**THE TASK**
Which lines in the listing below contain "positive"? Copy each of them.

= = = =

Calculated properties

Formula, Space group, Case, Method, Remark, Result, experiment
η-AuSn4, "Ccce, #68", -, r2SCAN meta-GGA, doubtful: it includes the strain energy of another functional's geometry, ΔEf 0.02 eV/atom, "AuSn4 (phase not stated): formation enthalpy = -9.25 kcal/mol, or -0.0802 eV/atom (298.15 K)"
zinc-blende GeC, "F-43m, #216", (110) plane strained biaxially by -1.5%, DFT (PBEsol), -, harmonic mean of the directional hole effective masses 0.356 m₀; strain energy per atom 8.032 meV per atom; ⟨σ∥⟩ (tension positive) -7.252 GPa, -
ZB InP, -, (001) plane strained biaxially by -1.5%, DFT (PBEsol), -, strain energy per atom 3.626 meV per atom; ⟨σ∥⟩ (tension positive) -1.412 GPa, -
Mg3Zn3STe5, "P3m1, #156", -, PBEsol+D3(BJ), -, harmonic mean of the directional hole effective masses 0.366 m₀, -
TaN, "P-62m, #189", (0001) plane strained biaxially by +3%, PET-OMat-S (machine-learned potential), -, average volume per atom 12.1 Å3/atom, unstrained TaN (P-62m): volume = 11.34 Å³/atom (diffraction)
AlGa2N3, "Imm2, #44", under 8 GPa, WC, -, average volume per atom 10.8 Å3/atom, -
InGaSc2N4, "R3m, #160", (0001) plane strained biaxially by +3%, CHGNet 0.3.0 (machine-learned potential), -, strain energy per atom 12.28 meV per atom; ⟨σ∥⟩ (tension positive) 4.424 GPa, -
Cs2RbI3, "I4/mmm, #139", uniaxially strained by +3% along [001], PBE+D3(BJ), -, average volume per atom 56.1 Å3/atom, -
zinc-blende ZnTe, -, (110) plane strained biaxially by +1.5%, DFT (PBE), -, lowest zone-center optical phonon frequency (negative if imaginary) 160.8 cm⁻¹, -
ordered Mg0.75Cd0.25O, "Pm-3m, #221", -, GW (G0W0@PBEsol), -, calculated VBM–CBM gap 2.85 eV, -
NbBiI, "P3m1, #156", -, MS2, -, DOS within ~0.2 eV of EF 1.064 states/eV per atom; mean Fermi velocity ⟨vF⟩ 2.708 10⁵ m/s, -
AlB2-type NbB2, -, -, vdW-DF-cx, -, DOS within ~0.2 eV of EF 0.331 states/eV per atom; mean Fermi velocity ⟨vF⟩ 8.315 10⁵ m/s, -
half-Heusler HfNiSi, -, uniaxially strained by +0.75% along [001], DFT (PBEsol), -, calculated VBM–CBM gap 0.69 eV, -
ScZnTlC2, "P-4m2, #115", under 15 GPa, DFT (PBE), -, (V − V0)/V0 -15.85 %, -
wurtzite CdS, -, -, DFT (PBEsol), -, "C13 46.92 GPa; C33 93.04 GPa; C44 14.76 GPa; polycrystalline Poisson's ratio ν (Hill average) 0.376; speed of sound (longitudinal, polycrystalline) 4.188 km s⁻¹; polycrystalline transverse sound velocity 1.864 km s⁻¹", "C13 = 51 GPa, C33 = 94.8 GPa (greenockite, single crystal, 298 K, constant electric field), C44 = 15 GPa (hexagonal, class 6mm), Poisson's ratio = 0.364 (isotropic average of measured elastic constants), longitudinal speed of sound = 4500 m/s (hexagonal, point group 6mm, single crystal, extensional mode), transverse speed of sound = 1800 m/s, or 1.8 km/s (hexagonal, point group 6mm, single crystal, shear mode)"
TiSiO4, P2, -, DFT (PBE), -, a-axis length 5.925 Å; lattice constant b 5.411 Å; cell parameter along the c axis 9.384 Å; density 2.317 g/cm³; average nearest-neighbour interatomic distance 1.683 Å; angle between the a and c axes of the conventional cell 90.14 deg, -
BaMoP2O8, "P-3m1, #164", -, DFT (PBE), -, DOS within ~0.4 eV of EF 0.216 states/eV per atom; electron spin polarization in an energy window around EF 98.01 %; maximum local spin moment 1.623 μ_B, "BaMoP2O8 (C2/m): ordered moment = 1.42 μB (for Mo, with a calculated covalent form factor, at 1.5 K, by neutron diffraction, on a powder)"
2H-MoTe2, -, uniaxially strained by +0.5% along [11-20], r2SCAN+rVV10, -, average volume per atom 25.9 Å3/atom, unstrained MoTe2 (P63/mmc): volume = 24.96 Å³/atom (diffraction)
ordered AlP0.6As0.4, "I-4m2, #119", -, DFT (PBEsol), doubtful: the differences between the cells may be largely numerical noise or rounding, mean electronic dielectric constant ε∞ 8.771, -
Y2ScInN4, "I4/mmm, #139", -, DFT (PBE), -, C13 98.49 GPa; C33 280.8 GPa; C44 122.2 GPa, -
AuCu2, "P-3m1, #164", uniaxially strained by -3% along [0001], DFT-LDA, -, average volume per atom 13.1 Å3/atom, -
Ca6SnGeO2, "P4/mmm, #123", -, DFT-LDA, -, bulk modulus 65 GPa, -
CSiGe, Cm, -, DFT (PBE), -, average distance from the C site to its 4 nearest neighbors 1.896 Å, -
ordered In0.5Ga0.5S, -, "atomically thin sheet, biaxial in-plane strain ε = -1%", r2SCAN meta-GGA, doubtful, harmonic mean of the directional hole effective masses 2.688 m₀, -
TiGeO4, "Cmmm, #65", -, DFT (PBEsol), -, calculated VBM–CBM gap 1.17 eV, -
VBrCl, "Cm, #8", under 1.5 GPa, PBE+D3(BJ), -, magnetic moment 0.00 Bohr magnetons per atom, -
CeFeCoGe2, "I-4m2, #119", "+2% biaxial strain in (001), no Poisson relaxation", DFT (PBEsol), -, ⟨σ∥⟩ (tension positive) 6.359 GPa, -
SnSeTe, -, "atomically thin sheet, biaxial in-plane strain ε = +2.4%", DFT-LDA, -, lowest zone-center optical phonon frequency (negative if imaginary) 82.30 cm⁻¹, -
Ti3S2Se4, "P-3m1, #164", -, r2SCAN+D3(BJ)+SOC, -, DOS within ~0.2 eV of EF 0.222 states/eV per atom, -
HfZrTi2N4, "Pmmm, #47", (010) plane strained biaxially by +1.6%, DFT (PBE), doubtful, strain energy per atom 9.263 meV per atom, -
Mg3Cd4HgS8, Pm, -, MACE-MPA-0 (machine-learned potential), -, "G_Hill 15.03 GPa; polycrystalline Young's modulus (Hill) 41.04 GPa; polycrystalline Poisson's ratio ν (Hill average) 0.365; speed of sound (longitudinal, polycrystalline) 4.189 km s⁻¹; polycrystalline transverse sound velocity 1.931 km s⁻¹; Debye temperature derived from elastic moduli 220.8 K", -
AgAlO2, "I4mm, #107", under 8 GPa, PBE+D3(BJ), -, average volume per atom 12.9 Å3/atom, AgAlO2 (P63/mmc) at ambient pressure: volume = 11.09 Å³/atom (diffraction)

= = = =

**TASK RESULT**
zinc-blende GeC, "F-43m, #216", (110) plane strained biaxially by -1.5%, DFT (PBEsol), -, harmonic mean of the directional hole effective masses 0.356 m₀; strain energy per atom 8.032 meV per atom; ⟨σ∥⟩ (tension positive) -7.252 GPa, -
ZB InP, -, (001) plane strained biaxially by -1.5%, DFT (PBEsol), -, strain energy per atom 3.626 meV per atom; ⟨σ∥⟩ (tension positive) -1.412 GPa, -
InGaSc2N4, "R3m, #160", (0001) plane strained biaxially by +3%, CHGNet 0.3.0 (machine-learned potential), -, strain energy per atom 12.28 meV per atom; ⟨σ∥⟩ (tension positive) 4.424 GPa, -
CeFeCoGe2, "I-4m2, #119", "+2% biaxial strain in (001), no Poisson relaxation", DFT (PBEsol), -, ⟨σ∥⟩ (tension positive) 6.359 GPa, -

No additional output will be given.